We will continue to work with the Doubs River fish dataset to demonstrate how to implement a linear discriminant analysis in R.

10.1.1 Making a priori groupings

First, we want to make an a priori classification that is independent from the environmental data set. We know that environmental variables generally change with latitude. This might lead us to ask the following question: If we classify our Doubs River sites according to latitude, how well do environmental variables explain these groupings? To answer this question, we can make a priori groups by simply dividing the range of latitudes equally into three groups, and assigning each site to a group depending on where they fall along the divided range.

Let us begin by loading spatial coordinates for the Doubs River sites.

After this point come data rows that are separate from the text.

Computed values

GFN1-xTB (tight binding) predicts that Ti2VMoN4 (Cm) (+2.4% biaxial strain in the (010) plane) has a mean atomic volume of 8.8 Å³ per atom.

DFT (PBEsol) predicts that a sheet of MnNiCl4 has a computed VBM–CBM gap of 0.32 eV.

PBE+D3(BJ) gives CdAsTe₃ (C2/m) ((001) biaxial strain, ε = -2%) a largest As–ligand distance in the first coordination shell of 2.569 Å and a relative change in the (001) interplanar spacing of 1.096 %.

optB88-vdW gives SnWSe4 (P2/m) (at 3 GPa) a near-Fermi-level density of states (DOS, window half-width ≈ 0.2 eV) of 0.359 states/eV per atom.

DFT (PBEsol) predicts that CoNiGeSi (P4mm) (-3% biaxial strain in the (100) plane) has a mean atomic volume of 11.8 Å³ per atom.

PET-OMat-S (machine-learned potential) gives RbMnTe₂ (I-4m2) (+3% equibiaxial strain in (001), other strain components zero) a ΔE vs. the undeformed cell of 8.050 meV/atom and a mean in-plane stress σ∥ (positive = tensile) of 1.158 GPa.

PET-OMat-S (machine-learned potential) gives Cs (Fm-3m) a mean atomic volume of 116.4 Å³ per atom. In experiments on Cs (Im-3m), the volume is 111.66 Å³/atom (78 K, diffraction).

PBE+D3(BJ) predicts that WSSe (P3m1) (+1.5% uniaxial strain along [11-20], other dimensions held) has a harmonic average of the effective mass of holes over crystal directions of 0.722 mₑ.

Computed values

* Sc2GeSe4 [Fd-3m]: r2SCAN+rVV10 density 4.45 g/cm³, energy above competing phases 87 meV/atom, cohesive energy 4.71 eV/atom
* famatinite Cu₃SbS₄ [I-42m, #121]: r²SCAN density 4.72 g/cm³, energy above competing phases 15 meV/atom, cohesive energy 3.57 eV/atom, states at Fermi level 0.12 per eV per atom [measured: density 4.635 g/cm³ (famatinite, 300 K)]
* LaSc₂Se₄(130) slab [Cmcm, #63]: r²SCAN work function 3.1 eV
* Ca₃PdN(210) slab [Pm-3m, #221]: r²SCAN surface energy 0.8 J/m2
* MnRh [Pm-3m, #221], compare: elements: LDA volume in LDA 12.83 Å³ per atom, formation energy in LDA 0.092 eV per atom, largest moment on an atom in LDA 3.20 μB [measured: volume 14.20 Å³/atom (diffraction)]
* Cu₄Hg₈Ga₃RhS₁₆ [I-4, #82]: r²SCAN largest atomic moment 0.99 μB, magnetisation 0.03 T, size of the spin polarisation at Fermi level 99 %, lead of parallel spins over the best other order 10 meV per magnetic atom
* Ta₂W₃N₆ [P6₃/mcm, #193]: r²SCAN magnetic moment 0.0 μB/atom
* Tl2CuNbS4 [Fddd]: HSE06 calculated band gap 2.5 eV
* Sr₂Sc₂Sn₂O [I4/mmm, #139]: r2SCAN+rVV10 shear modulus 41 GPa, Young's modulus 100 GPa
* ZnMoN₂ [P6₃mc, #186], compare: mixture: LDA volume in LDA 10.12 Å³ per atom, formation energy in LDA -0.630 eV per atom
* NiSe [P42/m]: r2SCAN+rVV10 bulk modulus 109 GPa
* HfNb₆Mo₂ [C2/m, #12], temperature: 1600: PET-MAD, by classical dynamics at 300 K linear thermal expansion at 300 K in dynamics under a universal potential 5.5 10⁻⁶/K
* Fe₅Ir(100) slab [Cmmm, #65]: r²SCAN surface energy 2.5 J/m2
* AgBiOSe [P4/nmm]: HSE06 calculated least direct gap 1.44 eV
* strontium lanthanum gallate [P2₁2₁2₁, #19]: an estimate of Ce³⁺'s light (r2SCAN+U ΔSCF and a learned potential's force constants) estimated Stokes shift of Ce³⁺ 0.40 eV, estimated width of each of Ce³⁺'s two emission bands at 300 K 253 meV
* monoclinic silver(II) oxide(111) slab: r²SCAN work function 5.9 eV
* Sc₃Hf₄N₈ [C2/m, #12], point defect V_{N}×: r²SCAN change of the net moment by a vacancy 1 μB
* Hf6NiSb2 [P-62m]: r²SCAN shear modulus 78 GPa, Young's modulus 195 GPa
* scandium vanadate [Cmcm, #63]: HSE06 magnetic moment 0.0 μB/atom
* Zn5Se4S [R3m]: r2SCAN+rVV10 shear modulus 31 GPa, Young's modulus 80 GPa
* CuTaO₃ [R-3, #148]: r2SCAN+U formation energy -2.3 eV/atom
* MgTaIr₂ [I4/mmm, #139]: r²SCAN formation energy -0.7 eV/atom
* Ca₇In₃O₂(010) slab [Cmmm, #65]: RPBE adsorption energy of H by RPBE -0.60 eV
* Y₂ZrO₅ [Pnma, #62]: HSE06 calculated band gap 4.7 eV
* Ba₃SnO₄ [Pmn2₁, #31], point defect Cu_{Sn}: the study of a defect (r2SCAN, against HSE06's band edges) defect's formation energy in mid-gap, under the growth that favours it 1.18 eV
* K4Sn3Se8 [Ccce]: HSE06 calculated band gap 2.4 eV
* Pd₄Au₃In(114) slab [I4/mmm, #139]: RPBE (remark: on (114), next to Au, In and Pd) energy of O2's fragments side by side in RPBE -0.11 eV
* Chevrel-phase YMo₆Se₈: r²SCAN shear modulus 39 GPa, Young's modulus 100 GPa
* ZnInPSe(11-20) slab [R3m, #160]: r2SCAN+rVV10 ionization potential 5.7 eV
* ordered Ba₀.₈Sr₀.₂HfO₃ [R-3m, #166]: r²SCAN density 8.13 g/cm³, energy above competing phases 9 meV/atom, cohesive energy 7.02 eV/atom
* Ca2Pt7GaP3 [I-4m2]: r²SCAN density 12.27 g/cm³, energy above competing phases -2 meV/atom, cohesive energy 5.31 eV/atom, states at Fermi level 0.31 per eV per atom
* LaNi₃In₆(001) slab [Pmmn, #59]: the study of adsorption in BEEF-vdW (on RPBE's structures) spread of the adsorption energy of H over BEEF-vdW's ensemble 0.11 eV, spread of the adsorption energy of CO over BEEF-vdW's ensemble 0.14 eV, spread of the adsorption energy of H less that of CO over BEEF-vdW's ensemble 0.15 eV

{"compound": "ZrWTe8", "space_group": "P422, No. 89", "method": "PET-OMat-S (machine-learned potential)", "E_form [eV/atom]": -0.28}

# load spatial data for Doubs sites
spa <- read.csv("data/doubsspa.csv", row.names = 1)
spa$site <- 1:nrow(spa)  # add site numbers
spa <- spa[-8, ]  # remove site 8

We can then assign sites into three groups based on their latitude.

# group sites based on latitude
spa$group <- NA  # create 'group' column
spa$group[which(spa$y < 82)] <- 1
spa$group[which(spa$y > 82 & spa$y < 156)] <- 2
spa$group[which(spa$y > 156)] <- 3

Let us quickly plot the latitude groupings to see if they make sense.

ggplot(data = spa) +
  geom_point(aes(x = x, 
                 y = y, 
                 col = as.factor(group)), 
             size = 4) +
  labs(color = "Groups", 
       x = "Longitude", 
       y = "Latitude") +
  scale_color_manual(values = c("#3b5896", "#e3548c", "#ffa600")) +
  theme_classic() + # formatting the plot to make it pretty
  theme(axis.title = element_text(size = 18),
        axis.text = element_text(size = 16),
        legend.title = element_text(size = 20),
        legend.text = element_text(size = 18))

Now that we have our a priori groups, we would usually need to ensure the data meets a condition necessary for the application of LDA: the within-group covariance matrices of the explanatory variables must be homogeneous. To do this, we would use the betadisper() function in the vegan package to check the multivariate homogeneity of within-group variances before proceeding, as seen in Borcard, Gillet, and Legendre (2011). For the purposes of this workshop, we will move straight to doing the LDA.

10.1.2 Running the LDA

# run the LDA grouping sites into latitude groups based on
# env data
LDA <- lda(env, spa$group)

Our sites have now been reorganised into groups that are as distinct as possible, based on the environmental variables. We can plot the reorganised sites to visualise the results of the LDA.

# predict the groupings
lda.plotdf <- data.frame(group = spa$group, lda = predict(LDA)$x)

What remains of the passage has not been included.